What to work on: Please list every embassy named in the text below on security in Amman, along with the location the text gives for each.

Amman remains a broadly safe and secure city for travel and operations, in our assessment. Several clients are in the process of, or preparing to, temporarily relocate their staff and/or operations to the Jordanian capital. This is due to the ongoing conflict between Israel and Hamas, as well as risks of a wider regional escalation, particularly involving Lebanon. Pro-Palestine protests of several thousand people in parts of the city are likely to become more frequent, disruptive and potentially violent over the coming weeks. We also assess that, like for much of the region, there is a heightened intent among jihadists to mount attacks against Israeli and US interests.
Amman appears to be one of the most favourable locations for companies trying to extract people from Israel and the West Bank. Travelling to Amman from those locations can be achieved by car. There are limited flight options from Ben Gurion Airport in Israel and few other options by sea beyond a US-government-sponsored ferry that is prioritising US citizens. There are also frequent international flights from Queen Alia International Airport in Amman. There also seems to be availability of hotel rooms in the city in the coming days, based on online hotel booking sites.
Large and disruptive pro-Palestine protests are likely to be one of the main risks for organisations in Amman over the coming weeks. This is particularly in the evenings and after Friday prayers. Based on protests over the past two weeks, several thousand people are likely to attend these in the eastern part of the city centre, such as on Prince Muhammad, King Talal and Quraysh streets, as well as around mosques. Protests are also likely around the Israeli Embassy in Tla Al-Ali in northwestern Amman, the French Embassy in Jabal Amman (downtown), and the US Embassy in Abdoun in southwestern Amman. We have seen renewed calls by activists online for such demonstrations today, 20 October.
Official road closures implemented at short notice around those areas are highly likely, causing severe traffic disruptions. While the security forces will probably contain any unrest to the vicinity of protest sites, participants are very likely to throw rocks, burn tyres and attempt to breach the gates of diplomatic missions and set fire to such buildings. This would very probably result in officers firing tear gas and other forceful means to disperse protesters.
Our terrorism threat level for the capital remains at moderate, but we assess that jihadists have a heightened intent to conduct attacks in the Middle East more broadly and in Amman. Terrorist groups seem to be taking advantage of the conflict to inspire would-be attackers; Al-Qaeda in the Arabian Peninsula (AQAP) on 9 October called for their followers in Jordan to ‘support [their] brothers’. The Jordanian authorities have not reported on any terrorist incidents or plots in the capital over the past two weeks.
However, any would-be-attackers in Amman probably do not have much capability to mount attacks. The last incident in the country was in November 2019, when an individual armed with a knife wounded eight civilians at the Hippodrome in Jerash city. No group claimed responsibility for that attack. The last incident in which more than five people were killed was in December 2016: IS-affiliated gunmen killed ten people in an attack in the city of Kerak (90km south of Amman). Islamic State claimed responsibility.

Recorded information:
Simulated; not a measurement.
{"formula": "Ga(IO3)3", "space_group": "P6_3", "property": "point defect", "of": {"defect": "C on O's site", "site": ["O", "6c", 0.127, 0.5498, 0.7894]}, "method": {"name": "r²SCAN supercell at one k-point, searched from several starting structures in PBEsol, corrected for its size, and set against HSE06's band edges", "program": "VASP 6.6.1, with our DFT code for the band edges and the permittivity, and pydefect 0.10.1 for the correction", "known_error": "Twenty-four acceptors' levels were 0.26 eV from measured ones on average, and mostly too deep; formation energies were 0.5 eV off for Schottky and Frenkel pairs, nearly all in halides, and a like calculation of neutral oxygen vacancies was 0.8 eV off."}, "notes": ["The band edges are HSE06's, by our DFT code, 4.9 eV apart. Aligned by the mean electrostatic potential, HSE06's valence-band top lies 0.66 eV below r²SCAN's, and its conduction-band bottom 0.31 eV above r²SCAN's, whose gap is 3.93 eV with the supercell's settings. These values leave out spin–orbit coupling, which narrows the ground state's gap by 0.06 eV. Unless it is said below, a deep level stays put while those edges move, so its depth changes by that edge's shift.", "The remaining notes are on the crystal's structure and ground state.", "The gap in r²SCAN is typically 20 to 30% too narrow, by our tests."], "caution": "Some of these results are doubtful; see the notes after them.", "values": {"stable_charges": null, "transition_levels": null, "formation_energy_with_fermi_level_at_valence_band_top_eV": null, "formation_energy_with_fermi_level_in_mid_gap_eV": null}, "structure": {"cell": {"a": 9.128, "c": 5.308}, "sites": [["Ga", "2b", "1/3", "2/3", 0], ["I", "6c", 0.0226, 0.3364, 0.642], ["O", "6c", 0.0482, 0.2207, 0.8928], ["O", "6c", 0.127, 0.5498, 0.7894], ["O", "6c", 0.1915, 0.7128, 0.2283]], "relaxed_in": "r²SCAN", "starting_structure": "a measured one from the Crystallography Open Database"}, "ground_state": {"method": "r²SCAN", "program": "our DFT code", "energy_above_hull_meV_per_atom": 0, "magnetic_order": "none"}, "notes_on_the_results": {"notes": ["Charges from +4 to −2 were calculated, in a supercell of 78 atoms whose images lie 10.6 Å apart. There, at one mean-value k-point, away from Γ, VASP relaxed 28 defect structures with PBEsol, and then, with r²SCAN, the best at each charge that the defect held. A relaxation stops, often at its first step in the second functional, once it is predicted to gain under 4 meV more in the first or 8 meV in the second, and that gain is counted. One that runs out of steps may have up to 50 meV left. The size correction (after Kumagai and Oba) uses a static permittivity of 6.7 to 8.8 by axis. Of three sites it is on the one that is lowest at a charge of −2, by 0.09 and 0.20 eV in PBEsol. Its other charges were started only there, and on another site its levels may differ.", "The defect's levels aren't settled, since at a charge of +4 and −2 the whole cell rearranged. Started from the same rearrangement, the perfect supercell gains nothing that matters in PBEsol, so the rearrangement is the defect's own, and reaches too far for this cell.", "The study goes on without counting those runs of the defect, so none of the numbers below is settled. As the Fermi level rises through the gap, the defect's charge goes from +4 to +2, then +1, then 0, then −2. (+4/+2) lies 1.20 eV above the valence-band top and 3.71 eV below the conduction-band bottom. It takes more than one electron at once (negative U), and there the charge +3 lies 0.32 eV higher. (+2/+1) lies 2.23 eV above the valence-band top and 2.67 eV below the conduction-band bottom. (+1/0) lies 2.27 eV above the valence-band top and 2.63 eV below the conduction-band bottom. (0/−2) isn't settled: at a charge of −1, the search for a trapped hole found only one that has at most a quarter of its orbital on any one atom, and whose depth this method can't give. Such a carrier can still be a small polaron that one atom shares with its neighbours. By r²SCAN or r²SCAN+rVV10, with the self-interaction taken out, most that we examined had over two thirds of their orbital on seven atoms. Whatever that state's energy, the charges 0 and −2 cross 4.06 eV above the valence-band top and 0.85 eV below the conduction-band bottom. The charge of 0 may not be stable at all, since the state at a charge of −1 may lie lower.", "At a charge of −2, it has 1 O at 1.36 Å and 1 Ga at 2.02 Å, where O had 1 I at 1.86 Å and 1 Ga at 1.98 Å (of which 1 I is now 2.09 Å away), and lies 1.3 Å off the site, and one O atom has moved 1.4 Å off its site. At a charge of 0, it has 1 O at 1.19 Å and 1 Ga at 2.09 Å, where O had 1 I at 1.86 Å and 1 Ga at 1.98 Å (of which 1 I is now 2.24 Å away), and lies 1.4 Å off the site, and one O atom has moved 0.9 Å off its site. At a charge of +1, with one unpaired electron and 53% of the atoms' spin on one I, it has 1 O at 1.16 Å, where O had 1 I at 1.86 Å and 1 Ga at 1.98 Å (of which 1 Ga is now 2.27 Å away and 1 I is now 2.52 Å away), and lies 1.4 Å off the site, and one I atom has moved 1.0 Å away from the defect's site. At a charge of +2, it has 1 O at 1.15 Å, where O had 1 I at 1.86 Å and 1 Ga at 1.98 Å (of which 1 Ga is now 2.62 Å away and 1 I is now 2.83 Å away), and lies 1.7 Å off the site, and one I atom has moved 1.3 Å away from the defect's site. At a charge of +4, it has 1 O at 1.14 Å, where O had 1 I at 1.86 Å and 1 Ga at 1.98 Å (of which 1 Ga is now 2.53 Å away and 1 I is now 3.06 Å away), and lies 1.6 Å off the site, and one I atom has moved 1.6 Å away from the defect's site.", "Formation energy, not settled: 8.16 eV with the Fermi level in mid-gap (1.26 eV at the valence-band top and 6.47 eV at the conduction-band bottom), with chemical potentials, counted from the elements at 0 K, of −4.09 eV for C and 0.00 eV for O, in equilibrium with solid Ga₂O₃ from the Materials Project and solid CO₂ from the Materials Project. By these energies the crystal can't form from I₂ and O₂ at 1000 K and 1 bar (−1.06 eV for I and −1.10 eV for O), so the growth that needs the least of those gases is taken, whether or not it is the best.", "At a charge of +1 the defect can capture an electron from the conduction-band bottom, which frees 2.63 eV. Its luminescence isn't settled, since its levels aren't, so these numbers are only for information. The atoms then move, by 6.7 amu^½ Å in mass-weighted distance, and give 1.06 eV to phonons, so the emission peaks at 1.58 eV. Of that relaxation, 0.24 eV is the correction for the cell's size, mostly for the ions' polarisation beyond it. The motion and its forces are only those within the cell. By the forces that set off that motion, the phonons' mean energy is 52 meV, and so the Huang–Rhys factor is 21. That makes the band 0.55 eV wide at half its height in the cold, and 0.63 eV at 300 K. The two states' parabolas cross 0.59 eV up, which is the classical barrier to capture without light. Any error in HSE06's gap passes into these energies.", "At a charge of +4 and −2 at least one starting structure didn't settle, or rearranged the whole cell, and is left out.", "These further numbers aren't settled. States at a charge of +4 and −2 aren't counted, since the whole cell rearranged. A state at a charge of −1 isn't counted, since a carrier might trap itself more deeply. If they are counted, then by r²SCAN's own states, at +4, +3, +2, +1, 0, −1 and −2, (+4/0) lies 2.44 eV above the valence-band top, the metastable (−1/−2) lies 1.81 eV below the conduction-band bottom and (0/−2) lies 1.37 eV below the conduction-band bottom. At a charge of −1 the search for a trapped hole found one that is bound by 3.91 eV, but only 19% of it lies on its leading atom. The distortion that traps the hole costs 0.78 eV, so that its light would peak at 0.22 eV.", "No charge more positive than +4 was calculated, though it may reach one, so a level may be missing, and the formation energy too high. Only the nearest neighbours are listed, so longer bonds may be left out."]}, "run_times": {"this_property": ["Our DFT code, r²SCAN single point (26 atoms, 45 k-points): 16 s on 4 vCPUs (AMD EPYC).", "Our DFT code, HSE06 single point with band energies (26 atoms, 16 k-points, bands at 2 k-points): 63 s on 16 vCPUs (AMD EPYC).", "Our DFT code, r²SCAN single point with band energies (26 atoms, 96 k-points, bands at 4 k-points): 23 s on 4 vCPUs (AMD EPYC).", "Our DFT code, r²SCAN DFPT Γ-point phonons, permittivity and Born charges with their ground state (26 atoms, 45 k-points, further k-points of its own for the field's response): 76 s on 16 vCPUs (AMD EPYC).", "pydefect, finite-size charge corrections, 36 runs: 2 to 4 s each on 4 vCPUs (AMD EPYC), summing to 94 s.", "Its runs, timed or not, include those on the perfect crystal, and any on an element, but not those behind its hull of competing phases."]}}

Solution to this problem:
- Israeli Embassy: Tla Al-Ali in northwestern Amman
- French Embassy: Jabal Amman (downtown)
- US Embassy: Abdoun in southwestern Amman